Thanks to a 2013 grant from the National Film Preservation Foundation, five unique amateur films from the William P. Miller papers have been preserved. Those films, made from approximately 1943 to 1945, feature footage of the North African and European theaters during World War II.
Miller, a lieutenant colonel in command of the Army Signal Corps personnel division, served for two and half years in North Africa, Italy, Corsica, France, and Germany with the Sixth Army Group. His films provide rare glimpses of the World War II era, including remote landscapes in Morocco seemingly untouched by war intercut with battle-scarred cities at the center of conflict.

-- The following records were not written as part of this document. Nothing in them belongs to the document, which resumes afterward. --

Orthorhombic Ru3CuPtNi7 from first principles

This crystal was built from Fe3CoPtNi7 (Pmmm; itself made from Ni3Fe by substitution) by replacing Co by Cu, then replacing Fe by Ru.

Structure relaxed by PBEsol in our DFT code. Relaxed separately: the hybrid HSE06 (our DFT code), the machine-learned potential PET-OMat-S and BEEF-vdW (VASP).

Computing times, on virtual CPUs of a shared AMD EPYC server
Method | k-points | One run
PBEsol (our DFT code) | 10×10×3 | 62 s on 1 CPU
BEEF-vdW (VASP) | 10×10×3 | not given
r2SCAN (VASP) | 10×10×3 | not given
HSE06 (our DFT code) | 10×10×3 | 72 s on 12 CPUs
PET-OMat-S | n/a | under 1 s on 1 CPU
PBEsol+DMFT (w2dynamics) | 10×10×4 | not given
One run is the wall time to compute the 12-atom cell from scratch, at fixed geometry with those k-points, plus any analysis of its bands, orbitals and charges, which differs between methods. DMFT's k-points and times are for primitive cells, which can have fewer atoms, and one run covers its bands and all the iterations of its loop.

The properties listed below are for a state with no moment on Ni. HSE06 tends to make a metal's bands too wide and its moments too large, so a GGA is often nearer to measurement. BEEF-vdW is a GGA with nonlocal correlation for dispersion forces, fitted with surface chemistry in mind. The density of states is a broadened average over interpolated bands, and can be 20% or more from the value at the Fermi level itself.

Property | PBEsol | HSE06 | PET-OMat-S | BEEF-vdW
Formation energy (eV/atom) | 0.159 | 0.347 | 0.156 | 0.157
Volume per atom (Å³) | 11.66 | 11.74 | 12.14 | 12.34
Bulk modulus (GPa) | 258 | n/a | 206 | n/a
Density of states within 0.4 eV of E_F (states/eV per atom) | 1.69 | 0.95 | n/a | 1.82
Shear modulus (GPa) | 102 | n/a | 81 | n/a
Debye temperature from elasticity (K) | 437 | n/a | 391 | n/a
Highest phonon at Γ (cm⁻¹) | 263 | n/a | 244 | n/a

It has no band gap in PBEsol, and the states at the Fermi level are mainly Ni d and Ru d. It has none in HSE06 either. Dynamical mean-field theory (PBEsol+DMFT in w2dynamics; U = 9.4 eV and J = 0.98 eV on Cu d; U = 8.5 eV and J = 0.93 eV on Ni d; U = 4.7 eV and J = 0.62 eV on Ru d) describes the paramagnet at 600 K. Such results depend on U and J. The paramagnet is a Fermi liquid. It has a mass enhancement of 1.6 and no large unscreened d moment.

At 0 K, PBEsol finds no imaginary vibration at the zone centre. In PBEsol it is unstable against its elements.

The crystal is orthorhombic (Pmmm). Its primitive cell in POSCAR format:
Ru3CuPtNi7
1.0
-3.5633 0 0
0 -3.6213 0
0 0 10.8392
Ru Cu Ni Pt
3 1 7 1
Direct
0 0 0
0 0 0.6798
0 0 0.3202
0.5 0 0.5
0 0.5 0.8397
0.5 0 0.8375
0.5 0.5 0
0.5 0.5 0.6764
0 0.5 0.1603
0.5 0 0.1625
0.5 0.5 0.3236
0 0.5 0.5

Crystal record: Cd2SrS3 (Immm)

Cd2SrS3 was built from Ba2SrS3 (Immm) by replacing Ba by Cd.

Structure relaxed by HSE06 in our DFT code. Relaxed separately: r2SCAN (our DFT code), the machine-learned potential PET-MAD-S 1.6 and r2SCAN+rVV10 (our DFT code).

Computing times, on virtual CPUs of a shared AMD EPYC server
Method | k-points | One run
HSE06 (our DFT code) | 6×6×6 | 67 s on 4 CPUs
r2SCAN (our DFT code) | 6×6×6 | 35 s on 1 CPU
r2SCAN+rVV10 (our DFT code) | 6×6×6 | 26 s on 1 CPU
DD-PBE0 (VASP) | 3×3×3 | not given
PET-MAD-S 1.6 | n/a | under 1 s on 1 CPU
One run is the wall time to compute the 6-atom cell from scratch, at fixed geometry with those k-points, plus any analysis of its bands, orbitals and charges, which differs between methods. One run of DD-PBE0 (VASP) leaves out the run for its permittivity.

The formation energy's elemental references include the S8 molecule.

The crystal is orthorhombic, Immm (No. 71), with a = 3.975 Å, b = 5.774 Å, c = 11.828 Å. Its sites are S 2d (0, 1/2, 0), 4j (1/2, 0, 0.1829); Sr 2a (0, 0, 0); Cd 4i (0, 0, 0.3324). Sr has 6 S at 2.89 to 2.94 Å; Cd has 6 S at 2.66 to 2.89 Å.

At 0 K, HSE06 finds it unstable, with imaginary vibration at the zone centre (down to 58i cm⁻¹), though SOGGA11 in the program VASP finds no imaginary vibration at the zone centre.

Band gap (eV): HSE06 gives 2.10, r2SCAN gives 1.71, r2SCAN+rVV10 gives 1.73
Formation energy (eV/atom): HSE06 gives −1.183, r2SCAN gives −1.290, PET-MAD-S 1.6 gives −1.301, r2SCAN+rVV10 gives −1.345
Volume per atom (Å³): HSE06 gives 22.62, r2SCAN gives 22.66, PET-MAD-S 1.6 gives 22.62, r2SCAN+rVV10 gives 22.33
Bulk modulus (GPa): PET-MAD-S 1.6 gives 67
Harmonic-mean electron mass (m_e): r2SCAN gives 0.175, r2SCAN+rVV10 gives 0.175
Harmonic-mean hole mass (m_e): r2SCAN gives 0.49, r2SCAN+rVV10 gives 0.48
Shear modulus (GPa): PET-MAD-S 1.6 gives 30

In HSE06 the gap is indirect. All-electron PBEsol in the program FLEUR disagrees on the band gap, giving 1.02 eV. PBEsol in our DFT code disagrees on the band gap, giving 1.12 eV.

Originally shot on silent 16mm Kodachrome film, Miller’s films were preserved by the Film Technology Company in Hollywood. Digital copies of the preserved reels, with the titles from their original labels, are now available online:
- Reel 1: Moulay Idriss, Khenifra, circa 1943
- Reel 2: Casablanca, Marrakech, Meknes, 1943
- Reel 3: Africa, Algeria, Corsica, Saint-Tropez, Toulon, 1944
- Reel 4: Germany, circa 1945
- Reel 5: Germany, Austria, 1945
The Miller grant is the third that the Hoover Institution has received from the National Film Preservation Foundation.